In the past week the increasingly militant Islamists in control of Mogadishu and much of the rest of the country have begun a food drive, a money drive and an AK-47 assault rifle drive, and have sent doctors and nurses, along with countless young soldiers, to the front lines.
For its part, Ethiopia, with tacit approval from the United States, has been steadily slipping soldiers across the border, trying to hold off the Islamists and shore up Somalia’s weak, unpopular and divided transitional government.”
There doesn’t seem to be much debate about the alignments of power in Somalia. The power of the people is overwhelmingly behind the so-labelled “Islamists.” Representative Donald M. Payne, who is expected to become the next chairman of the House subcommittee on Africa, is admitting as much when he concedes, “The Islamists aren’t going away, so the sooner we talk to them, the better.”
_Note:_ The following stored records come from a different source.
According to DFT (r2SCAN), the lead uranium oxide Pb3UO6 in Pnma, no. 62 has a ρ of 9.00 g cm⁻³, a decomposition energy (negative if stable) of -17 meV/atom and a cohesive energy Ec of 5.21 eV/atom.

At the an optimally tuned hybrid with spin-orbit coupling level, AgF4OV in P2_1/c, no. 14 shows a theoretical energy band gap of 5.30 eV.

At the G₀W₀@r2SCAN (with r2SCAN's spin-orbit coupling added) level, As4Si2Sr3 in C2/c, no. 15 shows a theoretical lowest direct energy gap at the G0W0 level including spin–orbit interaction of 1.87 eV and a theoretical minimum direct gap minus fundamental gap from G0W0 with spin-orbit coupling of 0.00 eV.

According to r2SCAN+rVV10, without spin-orbit coupling, over all directions, orthorhombic LaScO3 in Pnma has a conduction-band effective mass of 1.45 mₑ.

AgI (Fm-3m) by PBEsol → calculated band gap 0.38 eV; vs observed: AgI (phase not stated): band gap 2.8 eV (298 K)
tetragonal LaYAl<sub>2</sub>O<sub>6</sub> (P4/mmm) by PW91 → calculated band gap 3.17 eV
rhombohedral NiS (R3m), in the NiSe lattice by PBEsol → calculated band gap 0.00 eV; vs observed: unstrained NiS (hexagonal NiAs-type, low-temperature phase, P63/mmc): band gap 0.15 eV (single crystal, optical reflectivity)
hexagonal BeLa<sub>2</sub>Sb<sub>2</sub>Te (P-6m2), external pressure of 1.5 GPa by HSE06@PBE → calculated band gap 1.12 eV
cubic BaTiO<sub>3</sub> by B3LYP → calculated band gap 3.36 eV; vs observed: band gap 3.41 eV (thermal gap from high-temperature equilibrium conductivity (above 600 C), conductivity minimum vs PO2)
orthorhombic ordered Sc<sub>0.5</sub>Ga<sub>0.25</sub>Al<sub>0.25</sub>N (Imm2), uniaxial strain ∥ [010]: +1.5% by PBE0 → calculated band gap 2.59 eV
monoclinic ordered W<sub>0.25</sub>Mo<sub>0.75</sub>S<sub>2</sub> (Cm), +2% strain along the [010] axis, no transverse cell relaxation by HSE06@PBE → calculated band gap 1.30 eV
orthorhombic NbTi<sub>2</sub>Si<sub>6</sub> (C222), uniaxial strain ∥ [010]: +0.75% by PBEsol → calculated band gap 0.00 eV
trigonal ordered W<sub>0.5</sub>Mo<sub>0.5</sub>N (P-3m1), uniaxial strain ∥ [0001]: -1% by PBEsol → calculated band gap 0.00 eV
monoclinic ZrPtS<sub>4</sub> (P2/m), +3% strain along the [010] axis, no transverse cell relaxation by vdW-DF-C09 → calculated band gap 0.45 eV
orthorhombic Hf<sub>2</sub>MoN<sub>3</sub> (Immm), external pressure of 12 GPa by vdW-DF-cx → calculated band gap 0.00 eV
monoclinic ordered In<sub>0.5</sub>Ga<sub>0.5</sub>AlO<sub>3</sub> (Cm), uniaxial strain ∥ [100]: -1% by HSE06@PBE → calculated band gap 3.85 eV
O3-NaScO2 (R-3m), +4.5% biaxial strain in the (0001) plane by GW (G0W0 from PBE) → calculated band gap 6.25 eV
rhombohedral InGaCdO<sub>4</sub> (R3m), in the InGaZnO<sub>4</sub> lattice by PBE+D3(BJ) → calculated band gap 0.95 eV
trigonal GeTiO<sub>4</sub> (P312) by AM05 → calculated band gap 3.85 eV
K2TaNbO6 (P4/mmm) by PBEsol → calculated band gap 1.55 eV; vs observed: KTa0.5Nb0.5O3 (alloy): band gap 3.6 eV
orthorhombic AgAlO<sub>2</sub>, +1.2% equibiaxial strain in (010) by PBEsol → calculated band gap 0.77 eV; vs observed: unstrained AgAlO2 (orthorhombic β, Pna21): band gap 2.95 eV
cubic Ca<sub>2</sub>OsGaO<sub>6</sub> (Fm-3m) by HSEsol (remark: not the ground state) → calculated band gap 1.79 eV
HfSnS<sub>4</sub>, sheet, in the TiSnS<sub>4</sub> lattice by HSE06 → calculated band gap 0.97 eV
monoclinic TiRu<sub>3</sub>O<sub>8</sub> (P2/m) by r2SCAN+D3(BJ) → calculated band gap 0.00 eV
cubic perovskite PbHfO<sub>3</sub>, starting symmetry: Pmmm by rSCAN → calculated band gap 2.92 eV; vs observed: PbHfO3 (perovskite, Pbam): band gap 3.4 eV (optical measurement)
orthorhombic Pb<sub>2</sub>BiNbO<sub>6</sub> (Pmm2) by HSE06@PBE → calculated band gap 2.39 eV
tetragonal Sr<sub>2</sub>Hf<sub>2</sub>O<sub>5</sub>Te (I422), external pressure of 4 GPa by HSE06@PBE → calculated band gap 2.89 eV
orthorhombic Nb<sub>2</sub>O<sub>5</sub> (Cmmm), uniaxial strain ∥ [100]: -1.2% by HSE06@PBE → calculated band gap 3.45 eV; vs observed: Nb2O5 (phase not stated): band gap 3.4 eV (n-type)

What irony then that in the place where Vice-President Cheney and his Islamophobe cohorts claim that Osama bin Laden and company were once taught a fateful lesson in American weakness because of the United States’ ignominious retreat from Mogadishu in 1994, the Bush administration is now providing another lesson – this time in American duplicity – as it sides with Ethiopia in its intervention in Somalia and with Somalia’s unpopular warlords against the overwhelming majority of Somalis.
A more enlightened administration might see in Somalia an opportunity to reverse the expectation across the Islamic world that the United States will always act in visceral opposition to the Muslim will to live by Islam, which has been demonized as “political Islam”; the U.S. could thereby empower the more pragmatic Muslim leaders struggling against the oppressive dictators.
Instead, the American response simply gives more strength to the fear of a majority of Muslims by confirming the widely held view that the US and its allies are at war with Islam because they see it as a threat to the de facto colonisation, which continues to keep them oppressed and their resources exploited after the strategic withdrawal of the direct colonial rule.
If there’s one thread that seems to endure in U.S. foreign policy it is that the will of the people, both at home and abroad, is the least thing among Washington’s considerations. When masses of people around the world are led to believe that America views their aspirations with contempt, this is what fuels anti-Americanism and intensify the struggle for real freedom and self-determination.